Life is short and you need to do what you wanna do, what you have a passion for… The thing is you gotta dream big and that’s all there is, you just gotta dream big… Ritch Branstrom
While on a trip to the Upper Peninsula in Michigan recently, we stayed at a little fishing camp in Rapid River. Right at the corner of a rural road where we turned off US 41 to reach our cabin (okay, they’re all rural, but stay with me here), was this wonderful trio of found object art sculptures bearing silent weedy testimony to some remarkable area artist. We passed the artful lot the first couple of days without doing more than slowing down appreciatively.

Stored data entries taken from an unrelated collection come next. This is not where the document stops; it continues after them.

Relaxed structures: BaHfN2

Films of BaHfN2 with (11-20) faces were cut to different thicknesses. Each has the bulk's composition, and bare surfaces. Indices refer to the conventional cell of the ordered crystal (R3m). The in-plane lattice was held at the bulk's, and all atoms relaxed.

BaHfN2 (R3m), relaxed in PBEsol (Quantum ESPRESSO):
{"group": "R3m", "cell": {"a": 3.635, "c": 20.323}, "sites": [["Ba", "3a", 0, 0, 0.9991], ["Hf", "3a", 0, 0, 0.5054], ["N", "3a", 0, 0, 0.1446], ["N", "3a", 0, 0, 0.6009]]}

The (11-20) surface of BaHfN2 (R3m), 3.6 Å film, relaxed in PBEsol (Quantum ESPRESSO):
8
Lattice="7.0916 0.0017 0 -1.864 6.0127 0 0 0 14.8176" pbc="T T F"
Ba -0.585 3.025 6.513
N 2.46 0.707 6.804
N 4.076 4.29 6.858
Hf 2.266 5.51 7.272
Hf 3.198 2.503 7.546
N 5.008 1.284 7.959
N 1.528 3.713 8.014
Ba 0.347 0.019 8.305

The (11-20) surface of BaHfN2 (R3m), 5.5 Å film, relaxed in PBEsol (Quantum ESPRESSO):
12
Lattice="7.0916 0.0017 0 -1.864 6.0127 0 0 0 16.6351" pbc="T T F"
Ba 6.017 3.067 6.182
N 5.484 0.641 6.363
Hf 1.849 5.908 6.646
N 1.789 3.906 6.749
Ba -0.019 0.094 8.318
N 2.858 0.818 8.318
Hf 2.815 3.036 8.318
N 4.761 3.594 8.318
N 1.789 3.906 9.887
Hf 1.849 5.908 9.989
N 5.484 0.641 10.272
Ba 6.017 3.067 10.453

The (11-20) surface of BaHfN2 (R3m), 7.3 Å film, relaxed in PBEsol (Quantum ESPRESSO):
16
Lattice="7.0916 0.0017 0 -1.864 6.0127 0 0 0 18.4527" pbc="T T F"
Ba 5.984 3.035 6.085
N 5.46 0.596 6.279
Hf 1.82 5.898 6.655
N 1.624 3.901 6.94
Ba 0.014 0.11 8.206
N 4.713 3.636 8.162
N 2.946 0.854 8.292
Hf 2.828 3.022 8.358
Hf 3.76 0.016 10.095
Ba -0.918 3.116 10.247
N 2.014 3.861 10.161
N 5.645 0.629 10.291
N 2.556 0.894 11.513
Hf 2.752 2.892 11.798
N 4.528 3.602 12.173
Ba 6.916 0.029 12.367

The (11-20) surface of BaHfN2 (R3m), 9.1 Å film, relaxed in PBEsol (Quantum ESPRESSO):
20
Lattice="7.0916 0.0017 0 -1.864 6.0127 0 0 0 20.2703" pbc="T T F"
Ba 5.919 2.995 5.985
N 5.302 0.585 6.218
Hf 1.705 5.874 6.721
N 1.562 3.873 6.978
Ba -0.029 0.116 8.045
N 4.734 3.638 8.059
Hf 2.862 3.019 8.345
N 2.906 0.83 8.421
N 5.712 0.691 10.135
Ba -0.82 3.197 10.135
N 2.18 3.874 10.135
Hf 2 6.013 10.135
N 2.906 0.83 11.849
Hf 2.862 3.019 11.926
Ba -0.029 0.116 12.225
N 4.734 3.638 12.211
N 1.562 3.873 13.293
Hf 1.705 5.874 13.549
N 5.302 0.585 14.052
Ba 5.919 2.995 14.285
Relaxed structures from a DFT study of Mo on Be's site in BeO (P63mc)

They can include metastable forms and reference structures, such as a clean host or a free molecule. Learned potentials proposed many of the starting structures, and made any amorphous part.

A periodic cell (Be51MoO52, charge +1, net moment 1 μB), relaxed in DD-RSH-CAM:
104
Lattice="6.7271 6.991 0 -2.6908 9.3213 0 4.0363 2.3303 8.741" pbc="T T T"
Be 1.4 3.984 0.021
Be 5.291 6.097 0.027
Be 0.011 6.214 0.004
Be 2.682 6.224 0.006
Be -1.28 8.465 0.021
Be 1.33 8.539 0.004
Be 3.896 8.543 0.024
Be 0.125 10.858 0.022
Be 2.728 10.883 0.008
Be 5.357 10.987 0.02
Be 1.333 13.171 0.008
Be 4.021 13.231 0.008
O -1.342 8.543 1.65
O 4.027 8.545 1.65
O 5.386 10.887 1.65
O 1.351 3.887 1.657
O 4.032 3.875 1.663
O 0.002 6.215 1.652
O 2.693 6.216 1.658
O 5.366 6.209 1.656
O 1.341 8.545 1.653
O 0.008 10.871 1.657
O 2.702 10.878 1.656
O 4.03 13.214 1.655
O 6.723 8.543 1.789
Be 2.692 3.103 2.194
Be 1.344 5.446 2.192
Be 4.024 5.428 2.198
Be 0.006 7.764 2.196
Be 2.68 7.767 2.196
Be 5.361 7.76 2.235
Be -1.337 10.086 2.223
Be 1.356 10.092 2.191
Be 4.041 10.102 2.191
Be 6.723 10.113 2.222
Be 2.692 12.429 2.19
Be 5.384 12.441 2.192
Be 4.036 14.761 2.189
O 1.344 5.443 3.83
O 0.002 7.767 3.839
O 2.688 7.771 3.835
O 1.349 10.094 3.83
O 4.04 10.097 3.832
O 5.385 12.432 3.832
O 4.039 14.762 3.828
O 2.695 3.108 3.859
O 4.034 5.426 3.859
O 5.368 7.762 3.855
O 8.081 7.758 3.852
O 6.724 10.111 3.852
O 2.684 12.432 3.856
Be 4.035 3.881 4.348
Be 1.331 3.898 4.359
Be 2.679 6.225 4.359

Finally, I just had to take a closer look.
I could only get to the dog sculpture, a beautiful monument to repurposed ingenuity. With a boat for a belly, old car hoods and head lights for a head and eyes, sides shingled with old license plates, and magnificent bent wood legs, the roadside sculpture was a a marvel to behold.

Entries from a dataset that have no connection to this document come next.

Se 0.109 6.019 4.579
Se 0.1 10.027 4.586
Se 5.645 8.021 4.812
Se 5.644 4.011 4.853
Se 5.647 12.033 4.857
As 2.425 5.938 5.116
As 2.415 10.037 5.124
As 7.954 4.023 5.412
As 7.957 7.993 5.39
As 7.961 11.969 5.408
Te 1.71 7.942 7.113
Te 7.255 5.984 7.348
Te 7.292 1.989 7.375
Te 7.264 9.931 7.352
Te 7.297 13.922 7.379
Te 4.09 4.031 8.51
Te 4.079 8.015 8.516
Te 4.088 11.992 8.515
As 3.408 5.967 10.474
As 3.402 9.969 10.473
Se 5.722 5.947 11.035
Se 5.717 9.944 11.035
Se 3.039 8.021 12.394
As 5.345 7.995 12.963

As in place of one Te atom (As17Se16Te15, charge -3), relaxed in r2SCAN+rVV10:
48
Lattice="2.6214 7.9861 -7.5369 -2.6214 7.9861 7.5369 8.4437 0 8.0972" pbc="T T T"
As 3.076 7.997 -4.684
Se 5.4 7.965 -4.252
Se 2.753 6.07 -2.906
Se 2.73 9.949 -2.887
As 5.011 6.157 -2.113
As 4.967 9.807 -2.051
As 4.33 7.951 -0.463
Te 4.287 4.083 -0.35
Te 4.265 11.799 -0.283
Te 1.22 2.044 0.727
Te 1.102 10.017 0.718
Te 1.054 6.066 0.779
Te 1.209 14.003 0.763
Te 6.606 8.015 0.859
As 0.565 4.013 2.52
As 0.56 12.001 2.532
As 6.096 5.97 2.774
As 6.067 10.009 2.821
Se 2.826 4.181 3.189
Se 2.814 11.751 3.226
As -0.075 8.008 3.275
Se 8.378 6.003 3.415
Se 2.819 7.973 3.418
Se 8.364 9.897 3.428
Se 5.66 3.929 4.84
Se 0.096 6.078 4.776
Se 5.696 7.996 4.769
Se 0.089 9.97 4.773
Se 5.669 12.071 4.827
As 2.535 6.102 5.016
As 2.487 9.91 5.094
As 8.026 7.981 5.241
As 7.918 4.005 5.576
As 7.92 11.936 5.574
Te 1.705 7.93 7.133
Te 7.383 1.948 7.303
Te 7.232 5.991 7.333
Te 7.258 9.909 7.304
Te 7.331 13.878 7.394
Te 4.121 3.986 8.438
Te 4.129 12.043 8.393
Te 4.044 8.028 8.514
As 3.33 6.104 10.49
As 3.276 9.846 10.571
Se 5.719 9.901 10.844
Se 5.726 5.994 10.853
Se 3.006 8.003 12.219
As 5.89 7.972 12.333

As in place of one Te atom (As17Se16Te15, charge -2, atomic moments summing to 0.6 μB), loosely relaxed in r2SCAN+rVV10:
48
Lattice="2.6214 7.9861 -7.5369 -2.6214 7.9861 7.5369 8.4437 0 8.0972" pbc="T T T"
As 3.123 7.987 -4.737
Se 5.43 7.976 -4.247
Se 2.755 6.064 -2.912
Se 2.712 9.947 -2.891
As 5.017 6.178 -2.125
As 4.948 9.805 -2.065
As 4.334 7.943 -0.463
Te 4.284 4.107 -0.366
Te 4.266 11.79 -0.296
Te 1.21 2.083 0.723
Te 1.046 6.099 0.822
Te 6.621 8.013 0.836
Te 1.09 9.991 0.752
Te 1.204 13.952 0.757
As 0.562 4.003 2.571
As 0.539 12.009 2.597
As 6.089 5.969 2.786
As 6.062 9.977 2.82
Se 2.828 4.124 3.205
As -0.017 8.023 3.231
Se 2.816 11.774 3.209
Se 8.375 6.01 3.419
Se 2.801 7.969 3.407
Se 8.364 9.894 3.426
Se 5.668 3.974 4.832
Se 0.093 6.087 4.75
Se 5.682 7.994 4.759
Se 0.081 9.967 4.763
Se 5.666 12.04 4.83
As 2.498 6.086 5.044
As 2.464 9.927 5.098
As 8.004 7.995 5.265
As 7.937 4.009 5.544
As 7.94 11.945 5.518
Te 1.71 7.939 7.141
Te 7.38 1.928 7.269
Te 7.246 5.954 7.342
Te 7.263 9.942 7.302
Te 7.338 13.909 7.352
Te 4.117 12.052 8.399
Te 4.118 3.977 8.451
Te 4.057 8.02 8.514
As 3.35 6.062 10.479
As 3.307 9.867 10.554
Se 5.725 5.987 10.88
Se 5.713 9.906 10.874
Se 3.053 8.007 12.25
As 5.802 7.97 12.386

As in place of one Se atom (As17Se15Te16, charge +1), loosely relaxed in r2SCAN+rVV10:
48
Lattice="2.6214 7.9861 -7.5369 -2.6214 7.9861 7.5369 8.4437 0 8.0972" pbc="T T T"
As 3.053 7.999 -4.869
As 5.445 7.939 -4.329
Se 2.732 6.049 -2.951
Se 2.723 10.031 -2.951
As 5.082 6.101 -2.536
As 5.069 9.841 -2.541
Te 4.386 7.944 -0.496
Te 4.328 3.834 -0.374
Te 4.364 11.937 -0.436
Te 1.145 2.031 0.722
Te 1.137 6.046 0.721
Te 1.156 10.035 0.749
Te 1.181 14.023 0.771
Te 6.722 8.038 0.99
As 0.473 4.002 2.672
As 0.483 8.003 2.692
As 0.488 12.012 2.701
As 6.027 5.975 2.932
As 6.023 9.965 2.938
Se 2.803 3.923 3.157
Se 2.801 7.9 3.196
Se 2.816 11.923 3.206
Se 8.335 5.92 3.504
Se 8.333 9.927 3.503
Se 0.1 6.01 4.598
Se 0.097 10.016 4.612
Se 5.634 4.021 4.845
Se 5.648 8.032 4.846
Se 5.654 12.042 4.88
As 2.419 5.918 5.128
As 2.399 9.997 5.194
As 7.946 3.971 5.415
As 7.964 7.967 5.413
As 7.971 11.962 5.43
Te 1.769 7.883 7.069
Te 7.24 5.924 7.349
Te 7.233 1.933 7.377
Te 7.264 9.919 7.359
Te 7.273 13.896 7.391
Te 4.083 4.043 8.527
Te 4.116 8.016 8.526
Te 4.092 11.998 8.535
As 3.419 5.982 10.5
As 3.423 9.977 10.453
Se 5.731 5.938 11.055
Se 5.727 9.903 11.052
Se 3.014 8.017 12.393
As 5.326 7.969 12.977

As in place of one Se atom (As17Se15Te16, charge -1), loosely relaxed in r2SCAN+rVV10:
48
Lattice="2.6214 7.9861 -7.5369 -2.6214 7.9861 7.5369 8.4437 0 8.0972" pbc="T T T"
As 3.065 7.967 -4.91
As 5.443 7.963 -4.307
Se 2.751 6.042 -2.968
Se 2.734 10.025 -2.962
As 5.097 6.157 -2.532
As 5.074 9.824 -2.535
Te 4.336 7.951 -0.472
Te 4.305 12.005 -0.383
Te 4.306 3.862 -0.349
Te 1.177 2.014 0.7
Te 1.195 6.021 0.705
Te 1.193 10.024 0.704
Te 1.192 14.025 0.727
Te 6.688 8.026 0.981
As 0.508 3.961 2.673
As 0.547 7.975 2.674
As 0.519 11.987 2.681
As 6.029 5.976 2.938
As 6.017 9.971 2.942
Se 2.813 3.938 3.233
Se 2.842 7.937 3.216
Se 2.823 11.946 3.235
Se 8.336 5.943 3.512
Se 8.328 9.946 3.509
Se 0.12 6.019 4.584
Se 0.125 10.021 4.591
Se 5.639 4.03 4.862
Se 5.651 8.019 4.859
Se 5.641 12.027 4.876
As 2.413 5.924 5.224
As 2.42 10.035 5.223
As 7.944 3.994 5.442
As 7.965 7.996 5.425
As 7.95 12.002 5.446
Te 1.727 7.957 7.078
Te 7.231 1.976 7.405
Te 7.269 5.965 7.385
Te 7.27 9.948 7.377
Te 7.248 13.929 7.411
Te 4.064 4.038 8.526
Te 4.088 8.013 8.519
Te 4.08 11.987 8.531
As 3.409 5.97 10.464
As 3.414 9.981 10.455
Se 5.712 5.971 11.07
Se 5.716 9.923 11.066
Se 2.998 8.029 12.396
As 5.299 7.998 12.996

On a shipping container behind it, perched a giant metallic mosquito and beyond that, a great rusty heron.
When we got home, I went on an Internet scavenger hunt to try to track down the artist and the story behind these wonderful sculptures. The father of Lucky Dog, as the sculpture appears to be called, is Michigan artist Ritch Branstrom, who has also done a great TEDx talk on Envisioning Potentials as a Found Object Artist . Mr. Branstrom is the consummate maker, the epitome of the not only the self-made man, but the fortunate adherent of the passion based career.
He struggled to conform to the expectations of others and of society, with the grades to show for it while in school. But when he followed his dreams, he found his voice and stunning ways to articulate his vision and inspire others in the process. Thanks, Mr. Branstrom, for enriching our travels, for giving us fantastic news ways of looking at old things, and for reminding us, yet again, of the power of following our passions.